### Problem requirements
Set down, character for character, everything in the records below from the line holding "LaZn4 (I4/mmm), on" down to the line holding "formula; symmetry; system; theory; result", and no other line.

***** Input for this task *****

cubic aluminum phosphide, uniaxial strain ε = +2.4% along [001]
functional: PBEsol on HSE06 bands+SOC
directionally averaged electron mobility at room temperature: 567.2 cm²/(V s)
electron mobility μe in the loading direction at room temperature: 719.1 cm²/(V s)
average electron mobility perpendicular to the stress at room temperature: 491.2 cm²/(V s)
direction-averaged hole drift mobility at room temperature: 148.1 cm²/(V s)
longitudinal hole mobility μh (along the stress, T = 300 K): 130.2 cm²/(V s)
mean transverse hole mobility μh (⊥ loading axis, T = 300 K): 157.1 cm²/(V s)
lab value: unstrained AlP (F-43m): electron mobility 80 cm²/(V s) (295 K, Hall mobility)

rhombohedral Zn2STe [R3m], biaxially strained by +2.25% in the (0001) plane
functional: PBEsol on HSE06 bands+SOC
directionally averaged electron mobility at room temperature: 423.0 cm²/(V s)
average electron mobility in the strained plane at room temperature: 409.2 cm²/(V s)
electron drift mobility at room temperature, perpendicular to the strain plane: 450.6 cm²/(V s)
direction-averaged hole drift mobility at room temperature: 157.6 cm²/(V s)
300 K average hole mobility in the plane of the applied strain: 217.1 cm²/(V s)
μh (300 K, perpendicular to the strained plane): 38.48 cm²/(V s)

B3 beryllium telluride
functional: PBEsol on HSE06 bands+SOC
directionally averaged electron mobility at room temperature: 460.0 cm²/(V s)
direction-averaged hole drift mobility at room temperature: 626.9 cm²/(V s)
lab value: hole mobility 20 cm²/(V s) (zincblende, 298 K)

B3 zinc oxide, uniaxial strain ε = -2.4% along [110]
functional: PBEsol on HSE06 bands+SOC
directionally averaged electron mobility at room temperature: 306.9 cm²/(V s)
electron mobility μe in the loading direction at room temperature: 297.7 cm²/(V s)
average electron mobility perpendicular to the stress at room temperature: 311.4 cm²/(V s)
lab value: unstrained ZnO (adamantine, P63mc): electron mobility 200 cm²/(V s) (300 K, Hall mobility)

BGaP2 [P-4m2]
functional: PBEsol on HSE06 bands+SOC
directionally averaged electron mobility at room temperature: 1198 cm²/(V s)
mobility of electrons parallel to the c axis at room temperature: 1804 cm²/(V s)
direction-averaged hole drift mobility at room temperature: 644.9 cm²/(V s)
300 K ab-plane hole mobility μh: 600.3 cm²/(V s)

tetragonal GaB2N2P [I-4m2], biaxially strained by +2.4% in the (001) plane
functional: PBEsol on HSE06 bands+SOC
directionally averaged electron mobility at room temperature: 151.5 cm²/(V s)
average electron mobility in the strained plane at room temperature: 207.1 cm²/(V s)
electron drift mobility at room temperature, perpendicular to the strain plane: 40.48 cm²/(V s)
direction-averaged hole drift mobility at room temperature: 118.5 cm²/(V s)
300 K average hole mobility in the plane of the applied strain: 135.9 cm²/(V s)
μh (300 K, perpendicular to the strained plane): 83.69 cm²/(V s)

rhombohedral aluminum carbide, at 16 GPa
functional: PBEsol on HSE06 bands+SOC
directionally averaged electron mobility at room temperature: 315.8 cm²/(V s)
ab-plane electron mobility μe at room temperature: 386.8 cm²/(V s)
mobility of electrons parallel to the c axis at room temperature: 173.8 cm²/(V s)
direction-averaged hole drift mobility at room temperature: 20.91 cm²/(V s)
300 K ab-plane hole mobility μh: 26.46 cm²/(V s)
out-of-plane (c-axis) hole mobility at room temperature: 9.812 cm²/(V s)
LaZn4 (I4/mmm), on the lattice of LaAu4 | r2SCAN | ρ × λ parallel to the c axis 16.49 10⁻¹⁶ Ω m²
DFT results

At the HSE06 on r2SCAN geometries level, a Zn atom (bonded to 3 O; 1.56 Å from the defect) at an O vacancy (charge 0; the missing O was bonded to 1 In and 2 Zn; nearest metals Zn at 1.6 Å, In at 1.8 Å, Zn at 2.1 Å, Zn at 3.8 Å and In at 4.0 Å) in amorphous InGaZnO4 of low density (5.24 g/cm³) (remark: such values missed their lab check; a learned potential made the glass) shows a C_Q (e²qQ/h) of ⁶⁷Zn of 27.4 MHz.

Calculated properties

formula; symmetry; system; theory; result
TaCu2; I4/mmm, No. 139; -; HSE06; "mean density of states in a window of roughly ±0.2 eV centred on EF 0.664 states/eV per atom; mean Fermi velocity ⟨vF⟩ 6.192 10⁵ m/s"
Ba2AgSbO6; I4/m; +1.2% uniaxial strain along [001]; HLE17; harmonic average of the effective mass of holes over crystal directions 3.078 m0
SnVPt2Se8; P2/m, No. 10; -; r2SCAN+rVV10; "mean density of states in a window of roughly ±0.4 eV centred on EF 0.290 states/eV per atom; spin polarization near the Fermi level 43.10 %; max. atomic spin moment ms 1.617 μB"
NiAuPd3Ga; P-6m2, No. 187; -; PBEsol; average volume per atom 14.5 Å³ per atom
AgAl2S4; P-42m, No. 111; +0.5% (001) biaxial strain; r2SCAN; average volume per atom 22.1 Å³ per atom
VCrPt6; P4/mmm, No. 123; -; SevenNet-l3i5 (machine-learned potential); formation energy from the elements -0.37 eV/atom
TiTe3; P4/mmm; -; BLYP; "mean density of states in a window of roughly ±0.2 eV centred on EF 0.799 states/eV per atom; mean Fermi velocity ⟨vF⟩ 5.058 10⁵ m/s; spin polarization near the Fermi level 53.51 %; max. atomic spin moment ms 1.595 μB"
CoPt2; I4/mmm, No. 139; cell parameters taken from CoCu2; PBEsol; "average distance from each atom to its closest neighbor 2.450 angstrom; mean distance d_avg of the 12 nearest atoms from the Pt site 2.528 angstrom"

Calculated properties

Ac2SeS2 (P-3m1) by DFT-HSE06 => calculated band-gap energy 3.24 eV
PbICl (F-43m) by DFT-HSE06 => calculated band-gap energy 3.24 eV
Fe2Se3 (Cmc2_1) by DFT-r2SCAN => calculated band-gap energy 0.54 eV
VRbO2 (I-42d) by DFT-PBE => calculated band-gap energy 0.00 eV
W2TlNaO8 (I-4) by DFT-HSE06 => calculated band-gap energy 2.43 eV
Ti2BiNaO6 (P4mm) by DFT-HSE06 => calculated band-gap energy 3.84 eV; vs lab value: Na0.5Bi0.5TiO3 (alloy, R3c): optical gap = 3.03 eV (ceramic, UV-visible)
SrBa2Si3O9 (P-1) by DFT-r2SCAN => calculated band-gap energy 5.19 eV
monoclinic MoMnSr2O6 by r2SCAN+U => calculated band-gap energy 1.34 eV
rock-salt LiBr (Fm-3m) by r2SCAN0 => calculated band-gap energy 7.47 eV; vs lab value: band gap = 7.6 eV (rock salt, mostly low-temperature values)
SnNa2TeO6 (P-31c) by DFT-r2SCAN => calculated band-gap energy 3.21 eV
Sn2Pd2Eu (P4/nmm) by DFT-r2SCAN => calculated band-gap energy 0.00 eV
SnBa4SbI (Imma) by DFT-HSE06 => calculated band-gap energy 0.43 eV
We ran PET-OMAD-S (machine-learned potential) on rock salt zirconium(III) nitride (Fm-3m) (uniaxial strain ∥ [111]: +3%, transverse dimensions constant) and found that its energy relative to the unstrained cell is 11.37 meV/atom and its uniaxial stress, positive in tension is 10.40 GPa.
We ran WC on AgCu5 (P4/mmm) (uniaxially strained by -1.5% along [110]) (remark: doubtful: the k-mesh, or the interpolation on it, may be too coarse) and found that its energy relative to the unstrained cell is 1.096 meV/atom and its uniaxial stress, positive in tension is -1.204 GPa.
When post-perovskite MgGeO3 (Cmcm) (+2.25% uniaxial strain along [010]) is calculated with optB88-vdW, the energy relative to the unstrained cell is 4.214 meV/atom and the uniaxial stress, positive in tension is 6.677 GPa.
When antiperovskite Ca3SnO (Pm-3m) (+0.75% biaxial strain in the (111) plane) is calculated with optB88-vdW, the energy relative to the unstrained cell is 0.991 meV/atom and the mean in-plane stress, positive in tension is 1.051 GPa.
When zinc monoxide (F-43m) (uniaxially strained by +3% along [001]) is calculated with TM, the energy relative to the unstrained cell is 1.595 meV/atom and the uniaxial stress, positive in tension is 1.660 GPa.
We ran rVV10 on ZrSn2S5Se (P3m1) (biaxially strained by +1.6% in the (0001) plane) and found that its energy relative to the unstrained cell is 4.982 meV/atom and its mean in-plane stress, positive in tension is 2.026 GPa.
When Li3YSc2S3Te3 (P31m) (biaxially strained by +0.8% in the (10-10) plane) is calculated with GGA-PBEsol, the energy relative to the unstrained cell is 0.786 meV/atom and the mean in-plane stress, positive in tension is 0.651 GPa.
When beta-PbO2 (P42/mnm) (+2.4% biaxial strain in the (100) plane) is calculated with PET-OMAD-S (machine-learned potential), the energy relative to the unstrained cell is 6.393 meV/atom and the mean in-plane stress, positive in tension is 3.130 GPa.
We ran GGA-PBEsol on orthorhombic dicadmium stannate (uniaxially strained by +2.25% along [001]) and found that its energy relative to the unstrained cell is 3.778 meV/atom and its uniaxial stress, positive in tension is 4.205 GPa.
We ran GGA-PBEsol on AgCuCdSiSe4 (I-4) (uniaxially strained by +2.4% along [110]) and found that its energy relative to the unstrained cell is 2.406 meV/atom and its uniaxial stress, positive in tension is 1.391 GPa.
When Cd4SSe2Te (R3m) (biaxially strained by -1% in the (10-10) plane) is calculated with BEEF-vdW, the energy relative to the unstrained cell is 1.409 meV/atom and the mean in-plane stress, positive in tension is -0.600 GPa.
We ran LDA on carbon (Fd-3m) (biaxially strained by -3% in the (110) plane) and found that its energy relative to the unstrained cell is 42.70 meV/atom and its mean in-plane stress, positive in tension is -43.67 GPa.
When zinc blende indium monoantimonide (uniaxially strained by +1.2% along [110]) is calculated with r²SCAN, the energy relative to the unstrained cell is 0.832 meV/atom and the uniaxial stress, positive in tension is 0.654 GPa.
We ran GGA-PBEsol on Sc2InAlN4 (Cmmm) (-3% biaxial strain in the (100) plane) and found that its energy relative to the unstrained cell is 30.46 meV/atom and its mean in-plane stress, positive in tension is -15.38 GPa.
We ran PET-OMAD-S (machine-learned potential) on Si4C3Ge (I-42m) (uniaxially strained by -0.8% along [001]) and found that its energy relative to the unstrained cell is 0.495 meV/atom and its uniaxial stress, positive in tension is -1.603 GPa.
We ran r2SCAN+D3(BJ) on hafnium triselenide (P2_1/m) ((001) plane strained biaxially by -1.5%, remaining dimensions unchanged) and found that its energy relative to the unstrained cell is 4.858 meV/atom and its mean in-plane stress, positive in tension is -2.273 GPa.
When K2NaLiSSe (Pmm2) (biaxially strained by -1% in the (100) plane) is calculated with r²SCAN, the energy relative to the unstrained cell is 0.851 meV/atom and the mean in-plane stress, positive in tension is -0.551 GPa.
We ran optB86b-vdW on PdSe2 (Pa-3) (+1.5% biaxial strain in the (001) plane) and found that its energy relative to the unstrained cell is 2.501 meV/atom and its mean in-plane stress, positive in tension is 1.470 GPa.
We ran MACE-MPA-0 (machine-learned potential) on Mg2CdHgSe4 (Pm) (biaxially strained by +0.5% in the (100) plane) and found that its energy relative to the unstrained cell is 0.248 meV/atom and its mean in-plane stress, positive in tension is 0.263 GPa.
We ran GGA-PBEsol on titanite-type CaGe2O5 (C2/c) (biaxially strained by -1% in the (001) plane) and found that its energy relative to the unstrained cell is 1.821 meV/atom and its mean in-plane stress, positive in tension is -2.589 GPa.
We ran PET-MAD-S 1.6 (machine-learned potential) on Ca2RuIrGaSi (Pmm2) (+6.75% [010]/[100] shear strain) and found that its energy relative to the unstrained cell is 21.63 meV/atom and its shear stress is 4.966 GPa.
We ran MACE-MPA-0 (machine-learned potential) on LuZnPO (R-3m) (uniaxially strained by -2.4% along [1-100]) and found that its energy relative to the unstrained cell is 4.447 meV/atom and its uniaxial stress, positive in tension is -3.715 GPa.
We ran AM05 on Sr2Ca2Bi2S (I4/mmm) (uniaxially strained by -4.5% along [001]) and found that its energy relative to the unstrained cell is 18.97 meV/atom and its uniaxial stress, positive in tension is -4.247 GPa.
We ran r²SCAN on Ba3P2O2Se6 (P-3m1) (biaxially strained by -1.5% in the (0001) plane) and found that its energy relative to the unstrained cell is 2.075 meV/atom and its mean in-plane stress, positive in tension is -0.816 GPa.
We ran PET-OMat-S+D3(BJ) (machine-learned potential) on CdMgSSe (R3m) (-0.75% biaxial strain in the (0001) plane) and found that its energy relative to the unstrained cell is 0.784 meV/atom and its mean in-plane stress, positive in tension is -0.661 GPa.
We ran r2SCAN+D3(BJ)-ATM on NiAs-type magnesium telluride (P6_3/mmc) (+4.5% [1-100]/[11-20] shear strain) and found that its energy relative to the unstrained cell is 4.131 meV/atom and its shear stress is 1.137 GPa.
When MgHg3S2Te2 (R3m) (biaxially strained by -2% in the (0001) plane) is calculated with MACE-MPA-0 (machine-learned potential), the energy relative to the unstrained cell is 6.332 meV/atom and the mean in-plane stress, positive in tension is -1.621 GPa.
We ran vdW-DF2 on AcSBr (P4/nmm) (uniaxially strained by -2.4% along [001]) and found that its energy relative to the unstrained cell is 4.527 meV/atom and its uniaxial stress, positive in tension is -1.710 GPa.
We ran r2SCAN+D3(BJ)-ATM on Y2AlN3 (Immm) (+2.4% biaxial strain in the (010) plane, other dimensions held) and found that its energy relative to the unstrained cell is 19.91 meV/atom and its mean in-plane stress, positive in tension is 9.736 GPa.
We ran CHGNet 0.3.0+D3(BJ) (machine-learned potential) on Sr2CoZnO2Se2 (P3m1) (uniaxially strained by -0.5% along [11-20]) (remark: not the ground state) and found that its energy relative to the unstrained cell is 0.065 meV/atom and its uniaxial stress, positive in tension is -0.200 GPa.
When bismuth oxyselenide (I4/mmm) (+2.4% [100]/[001] shear strain) is calculated with GGA-PBEsol, the energy relative to the unstrained cell is 0.648 meV/atom and the shear stress is 0.475 GPa.
We ran GGA-PBEsol on YAlF6 (Fm-3m) (biaxially strained by +1.5% in the (001) plane) and found that its energy relative to the unstrained cell is 5.553 meV/atom and its mean in-plane stress, positive in tension is 3.669 GPa.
Mg4CdS5 (I-4m2) | r²SCAN | net magnetic moment μ 0.00 Bohr magnetons per atom
CdPtO3 (Pnma) | r²SCAN | crystal density 10.29 g/cm3 | E_hull (compound itself excluded from the hull) 96 meV per atom | cohesive energy 3.88 eV/atom
PbHfO3 (R3c) | r2SCAN+rVV10 | net magnetic moment μ 0.00 Bohr magnetons per atom
Hf4GaSn2N2 (P-6m2), (0001) surface | r²SCAN | work function Φ 4.98 eV
BaCrP (P4/nmm) | r2SCAN+rVV10 | net magnetic moment μ 0.00 Bohr magnetons per atom
cubic Co3O4 | HSE06 | net magnetic moment μ 0.00 Bohr magnetons per atom
Na2Lu4Si8PN17 (Cm) | DD-r2SCANH with spin-orbit coupling | DD-r2SCANH minimum direct gap minus fundamental gap 0.78 eV
Ti7C6N (Immm) | r²SCAN | crystal density 4.98 g/cm3 | E_hull (compound itself excluded from the hull) 2 meV per atom | cohesive energy 7.09 eV/atom | Fermi-level density of states 0.14 per eV per atom
KAl2PSe2 (P-4m2) | r²SCAN | modulus of rigidity 26 GPa | tensile modulus 65 GPa
Gd2Ti2O7 (Fd-3m) | r²SCAN | volume 12.0 Å³ per atom
Al3VO6 (Pc) | r2SCAN+U | modulus of rigidity 126 GPa | tensile modulus 323 GPa
ZrTaC2 (R-3m) | r²SCAN | surface energy weighted by Wulff facet area fractions 1.67 J/m² | surface area fraction of the dominant form on the equilibrium crystal shape 100 % | degree of flatness of the equilibrium particle shape 1 | equilibrium crystal shape (ECS) elongation 1.01 | equilibrium crystal shape (ECS) sphericity Ψ 0.81 | formation energy E_f of 5 nm NPs -0.712 eV/atom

*****

### Response below
LaZn4 (I4/mmm), on the lattice of LaAu4 | r2SCAN | ρ × λ parallel to the c axis 16.49 10⁻¹⁶ Ω m²
DFT results

At the HSE06 on r2SCAN geometries level, a Zn atom (bonded to 3 O; 1.56 Å from the defect) at an O vacancy (charge 0; the missing O was bonded to 1 In and 2 Zn; nearest metals Zn at 1.6 Å, In at 1.8 Å, Zn at 2.1 Å, Zn at 3.8 Å and In at 4.0 Å) in amorphous InGaZnO4 of low density (5.24 g/cm³) (remark: such values missed their lab check; a learned potential made the glass) shows a C_Q (e²qQ/h) of ⁶⁷Zn of 27.4 MHz.

Calculated properties

formula; symmetry; system; theory; result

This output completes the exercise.